> [What the task requires]: According to the blog post on running mission-critical workloads on Nutanix HCI, why are the quotes from Todd's interview grouped together and ordered differently from how Todd mentioned them? Answer in one or two sentences.

> [Supplied passage]:

Think HCI is not an ideal way to run your mission-critical x86 workloads? Think again! – Part 1

I recently wrote a post called Fight the FUD: Nutanix scale limitations which corrected some mis-information VCE COO Todd Pavone has stated in this article COO: VCE converged infrastructure not affected by Dell-EMC about Nutanix scalability.

In the same interview, Todd makes several comments ( see quote below) which I can only trust to be accurate for VSPEX Blue but as he refers more generally about Hyper-converged systems, I have to disagree with many of the comments from a Nutanix perspective, and thought it would be good to discuss where I see Nutanix.

Where does VSPEX Blue fit into the portfolio?

Hyper-converged by definition is where you use software to find technology to manage what people like to call a commoditized infrastructure, where there is no external storage. So, the intelligence is in the software, and you don’t require the intelligence in the infrastructure. In the market, everyone has had an appliance, which is just a server with embedded storage or some marketed software, and ideal for edge locations or for single use cases. But you’re not going to put SAP and run your mission-critical business on an appliance. They have scaling challenges, right? You get to a certain number of nodes, and then the performance degrades; you have to then create another cluster, another cluster. It’s just not an ideal way to go run your mission-critical x86 workloads. [It’s] good for an edge, good for a simple form factors, good for single use cases or what I’ll call more simplified workloads.

In this post I will be specifically discussing Nutanix HCI solution, and while I have experience with and opinions about other products in the market, I will let other vendors speak for themselves.

The following quotes are not in the order Todd mentioned them in the above interview, they have been grouped together/ordered to avoid overlap/repeating comments and to make this blog flow better (hopefully). As such, if any comments appear to be taken out of context, it is not my intention.

So let’s break down what Todd has said:

  • Todd: In the market, everyone has had an appliance, which is just a server with embedded storage or some marketed software, and ideal for edge locations or for single use cases.

I agree that Hyper-converged systems such as Nutanix run on commodity servers with embedded storage. I also agree Nutanix is ideal for edge locations and can be successfully used for single use cases, but as my next response will show, I strongly disagree with any implication that Nutanix (as the markets most innovative leader in HCI, source: Gartner with 52% market share according to IDC) is limited to edge or single use cases.

  • Todd: “It’s just not an ideal way to go run your mission-critical x86 workloads” & “But you’re not going to put SAP and run your mission-critical business on an appliance.”

Interestingly, Nutanix is the only certified HCI platform for SAP.

As an architect, when designing for mission critical workloads, I want a platform which can/is:

a) Start small and scale as required (for example as vBCA’s demands increase)
b) Highly resilient & have automated self healing
c) Fully automated non-disruptive (and low impact) maintenance
d) Easy to manage / scale
e) Deliver the required levels of performance

In addition to the above, the fewer dependancies the better, as there is less to go wrong, troubleshoot, create bottlenecks and so on.

Nutanix HCI delivers all of the above, so why wouldn’t you run vBCA on Nutanix? In fact, the question I would ask is, “Why would you run vBCA on legacy 3 tier platforms”!

With legacy 3 tier in my experience it’s more difficult to start small and scale, typically 3-tier solutions have only two controllers which cannot self heal in the event of a failure, have complex and time consuming patching/upgrading procedures, typically have multiple points of Management (not single pane of glass like Nutanix w/ Acropolis Hypervisor), are typically much more difficult to scale (and require rip/replace).

> [Supplied material]:
Sb -16.788 13.737 19.847
Sb -10.684 13.735 19.843
Sb -19.837 16.787 19.839
Sb -13.74 16.784 19.844
Sb -22.891 19.841 19.84
Sb -16.786 19.84 19.838
Sb -19.84 22.893 19.837
Ga -9.154 12.205 21.361
Ga -15.265 18.313 21.366
Sb -13.735 13.737 22.894
Sb -16.786 16.786 22.893
Sb -19.839 19.84 22.871
Sb -22.896 22.899 22.889
Ga -21.37 21.347 24.388

A periodic cell (Ga64HSb64, charge +1), relaxed in r2SCAN+rVV10:
129
Lattice="-12.2093 0 12.2093 0 12.2093 12.2093 -12.2093 12.2093 0" pbc="T T T"
Sb -7.587 7.598 4.536
Sb -10.718 10.761 4.497
Sb -4.573 4.579 4.57
Sb -13.74 13.741 4.574
Ga -8.912 9.428 5.841
Ga -3.053 3.054 6.105
Ga -6.073 6.101 6.117
Ga -0.001 6.103 6.105
Ga -12.213 12.232 6.114
H -10.159 8.448 6.646
Sb -7.61 4.556 7.607
Sb -4.557 7.632 7.633
Sb -13.748 10.685 7.611
Sb -16.785 13.733 7.625
Sb -10.684 13.749 7.63
Sb -13.735 16.788 7.63
Sb -7.599 10.716 7.687
Sb -10.93 7.384 7.839
Ga -9.069 6.056 9.192
Ga -6.07 9.137 9.172
Ga -12.293 9.195 9.224
Ga 0 9.153 9.155
Ga -15.26 12.211 9.154
Ga -9.184 12.232 9.174
Ga -18.302 15.248 9.16
Ga -12.214 15.265 9.163
Ga -6.12 15.256 9.159
Ga -15.252 18.306 9.165
Ga -9.161 18.314 9.155
Sb -10.694 4.578 10.676
Sb -13.779 7.62 10.715
Sb -7.614 7.643 10.703
Sb -16.79 10.687 10.675
Sb -10.684 10.681 10.693
Sb -4.571 10.692 10.691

> [Output for this task]: The quotes were grouped together and ordered to avoid overlap or repeated comments and to make the blog flow better.